#### Reading passage:
[Start of section]

From jazz to opera: an interview with Guy Barker

Jon Tolansky
Wednesday, September 29, 2021

Guy Barker has enjoyed a successful career as a jazz musician, but has more recently turned his attention to opera. Jon Tolansky finds out more about his latest project

'It was actually two great jazz musicians, Gil Evans and Roger Kellaway, who guided me to the music of Honegger.'

Award winning jazz trumpeter, composer, arranger, and conductor Guy Barker, cites that as a major re-awakening point in his life some years ago.  Re-awakening because this remarkable maverick artist who returns to the Royal Albert Hall this Christmas for the sixth of his extremely popular Guy Barker’s Big Band Christmas nights is in fact emotionally and culturally as deeply rooted in European classical music, especially of the 20th century, as he is in the great American jazz heritage that inspired him to become one of the world’s most creative and globally sought after jazz performers and composers.

[End of section]

#### Prompt:
According to the interview with Guy Barker, which two jazz musicians guided him to the music of Honegger?

#### Stored data:
[Start of section]

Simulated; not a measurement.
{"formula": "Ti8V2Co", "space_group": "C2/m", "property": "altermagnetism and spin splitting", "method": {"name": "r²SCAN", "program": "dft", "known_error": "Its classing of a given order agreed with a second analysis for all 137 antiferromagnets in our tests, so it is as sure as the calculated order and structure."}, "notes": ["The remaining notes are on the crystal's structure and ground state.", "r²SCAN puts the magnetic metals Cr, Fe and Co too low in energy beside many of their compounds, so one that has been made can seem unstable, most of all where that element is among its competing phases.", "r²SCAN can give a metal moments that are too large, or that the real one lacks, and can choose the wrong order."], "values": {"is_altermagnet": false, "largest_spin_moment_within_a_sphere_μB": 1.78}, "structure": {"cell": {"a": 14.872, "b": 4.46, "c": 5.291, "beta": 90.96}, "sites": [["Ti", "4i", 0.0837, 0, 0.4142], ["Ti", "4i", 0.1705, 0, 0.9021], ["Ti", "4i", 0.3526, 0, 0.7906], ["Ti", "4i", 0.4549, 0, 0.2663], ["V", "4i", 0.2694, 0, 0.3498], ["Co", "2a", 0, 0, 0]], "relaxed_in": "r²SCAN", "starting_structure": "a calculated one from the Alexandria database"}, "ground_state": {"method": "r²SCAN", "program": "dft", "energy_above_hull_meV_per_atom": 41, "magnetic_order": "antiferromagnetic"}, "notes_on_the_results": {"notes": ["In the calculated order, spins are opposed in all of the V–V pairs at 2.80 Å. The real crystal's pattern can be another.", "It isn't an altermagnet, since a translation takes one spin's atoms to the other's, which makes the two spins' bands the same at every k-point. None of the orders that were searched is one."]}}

[End of section]
[Start of section]

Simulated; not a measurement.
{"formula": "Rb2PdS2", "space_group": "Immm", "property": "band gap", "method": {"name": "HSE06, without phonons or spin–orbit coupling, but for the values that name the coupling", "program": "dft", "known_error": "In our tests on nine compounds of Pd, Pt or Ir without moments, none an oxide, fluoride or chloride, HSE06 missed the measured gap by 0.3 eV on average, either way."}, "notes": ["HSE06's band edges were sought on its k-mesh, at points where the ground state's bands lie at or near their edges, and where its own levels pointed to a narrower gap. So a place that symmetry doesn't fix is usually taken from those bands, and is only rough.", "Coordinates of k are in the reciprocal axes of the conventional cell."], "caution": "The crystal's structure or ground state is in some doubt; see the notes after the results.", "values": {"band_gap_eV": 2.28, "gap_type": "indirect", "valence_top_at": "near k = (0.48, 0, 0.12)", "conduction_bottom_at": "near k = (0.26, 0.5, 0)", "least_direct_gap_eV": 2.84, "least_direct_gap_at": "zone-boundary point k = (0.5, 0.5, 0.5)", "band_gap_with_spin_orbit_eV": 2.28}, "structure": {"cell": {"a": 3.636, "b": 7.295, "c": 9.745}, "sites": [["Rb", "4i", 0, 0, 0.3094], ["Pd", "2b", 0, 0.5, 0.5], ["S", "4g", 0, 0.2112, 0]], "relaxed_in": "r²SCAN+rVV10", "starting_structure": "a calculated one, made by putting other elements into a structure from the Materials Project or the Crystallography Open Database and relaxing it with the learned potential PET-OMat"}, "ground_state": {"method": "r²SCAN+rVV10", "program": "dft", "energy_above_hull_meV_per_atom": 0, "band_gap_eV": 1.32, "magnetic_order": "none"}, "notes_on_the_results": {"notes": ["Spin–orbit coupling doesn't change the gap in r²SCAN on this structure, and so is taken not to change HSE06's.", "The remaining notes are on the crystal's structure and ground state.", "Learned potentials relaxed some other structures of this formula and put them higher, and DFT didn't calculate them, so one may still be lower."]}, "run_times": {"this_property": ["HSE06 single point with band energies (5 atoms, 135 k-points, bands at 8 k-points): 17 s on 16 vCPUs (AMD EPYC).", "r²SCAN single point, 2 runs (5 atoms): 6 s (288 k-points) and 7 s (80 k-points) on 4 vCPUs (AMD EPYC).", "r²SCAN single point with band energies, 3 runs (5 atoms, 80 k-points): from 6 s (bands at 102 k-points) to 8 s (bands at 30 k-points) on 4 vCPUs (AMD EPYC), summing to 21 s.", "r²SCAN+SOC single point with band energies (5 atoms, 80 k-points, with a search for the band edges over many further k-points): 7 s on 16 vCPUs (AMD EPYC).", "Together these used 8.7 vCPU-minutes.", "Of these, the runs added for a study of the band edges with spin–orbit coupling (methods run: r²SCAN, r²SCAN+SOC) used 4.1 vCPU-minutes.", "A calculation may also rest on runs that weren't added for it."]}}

[End of section]

#### Response to the task:
Gil Evans and Roger Kellaway